Cascade Mountain is located in the Adirondacks and is a popular hike during the warmer months of the year, often drawing hundreds of visitors during the peak travel season. The 5.6-mile Cascade Mountain Trail is an out-and-back hiking route that takes visitors up to the summit of the popular peak where they are afforded 360-degree views of the surrounding countryside. In the winter, those areas are often covered in a fresh blanket of snow, which on clear days glimmers brightly in the sun. The pristine look of the countryside make it feel like no one else has ever been there before, which only adds to the undeniable allure. Expect to spend about two to three hours trekking to the summit on this trail, which is moderately difficult in winter conditions.
Bear Mountain State Park
Located not far from New York City, Bear Mountain State Park is easily accessible, even for die-hard urbanites who shun winter travel. It stretches out across 5000-acres of mountainous terrain with numerous hiking trails to explore across its expanse. Take the 4.2-mile Bear Mountain Loop trail to the summit of its namesake peak and you’ll experience some epic views of the entire area, including the Hudson River meandering by below. The hike is a moderate walk during the warmer seasons, and a bit more challenging during the winter, with a steep approach near the top.
Connecticut Hill Wildlife Management Area
Located in the Finger Lakes district, the Connecticut Hill Wildlife Management Area is the largest of its kind in the entire state, encompassing more than 11,230 acres. Sharp eyed hikers are likely to spot deer, wild turkey, beavers, black bears, and a host of songbirds as they trek through the region. There are a number of unique trails to explore, most of which can be moderately challenging in the winter months, particularly with fresh snow on the ground.
For a quicker—and somewhat easier—hike stick to the Bob Cameron Loop, which is a popular walk all year round. If you’re up for more of a challenge however, the 8.5-mile Finger Lakes Trail is the way to go. Depending on conditions, snowshoes may be necessity though, so be sure to bring along your own pair or rent some prior to arriving in the park. Either way, the chances of spotting wildlife along the trail are fairly high, making this a great option for animal lovers.
Fahnestock Winter Park
During the winter, Fahnestock State Park designates a specific section of its 16,000 acres specifically for hiking, snowshoeing, and cross-country skiing. The Winter Park, as it is known, offers two different trails, each 1.5 miles in length. The Ojigwan Path is the easier of the two, and a good place for those out for a more leisurely stroll. But for a true challenge, hit the Appalachian Way, which follows the legendary Appalachian Trail along a small section of that iconic route.

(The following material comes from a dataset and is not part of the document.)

ML-r²SCAN predicts that LaPd₃Si₂ (C2/m) has a G of 48 GPa.
ML-r²SCAN predicts that La₃AsO₆ (Pnma) (temperature: 300) has an average LTC at room temperature excluding isotope scattering, from r2SCAN Boltzmann transport calculations of 1.9 W/mK.
ML-r2SCAN with HSE06 band edges gives Y5Si3 on β-Ga2O3(001) (remark: this method failed a lab check) an electron Schottky barrier of -0.1 eV.
ML-r2SCAN+rVV10 predicts that VTa6Cl19 (Pmma) has a hole mass of 6 m_0.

This route offers plenty of uphill trekking and will definitely get your heart pumping and lungs working, but it rewards the adventurous with amazing views of nearby Canopus Lake. Be warned however, this trail is not for the faint of heart or inexperienced. It is recommended for veteran winter hikers only.
Central Park (New York City)
It may seem odd to include New York City’s Central Park on this list, but the 800-acre urban refuge is a wonderful place for a walk during the winter months. Since it is located right in the heart of Manhattan, you’re less likely to have any of the trails or walkways to yourself, so don’t go here expecting solitude. On the other hand, if you consider the ease of access and the level of convenience, it is tough to top this wonderful location. The paved paths make for an easy trek and are usually well maintained even in the heart of winter. But if you’re looking for something a little more wild, head to the Park’s 90-acre North Woods where you’ll find more traditional trails, and maybe even some seclusion.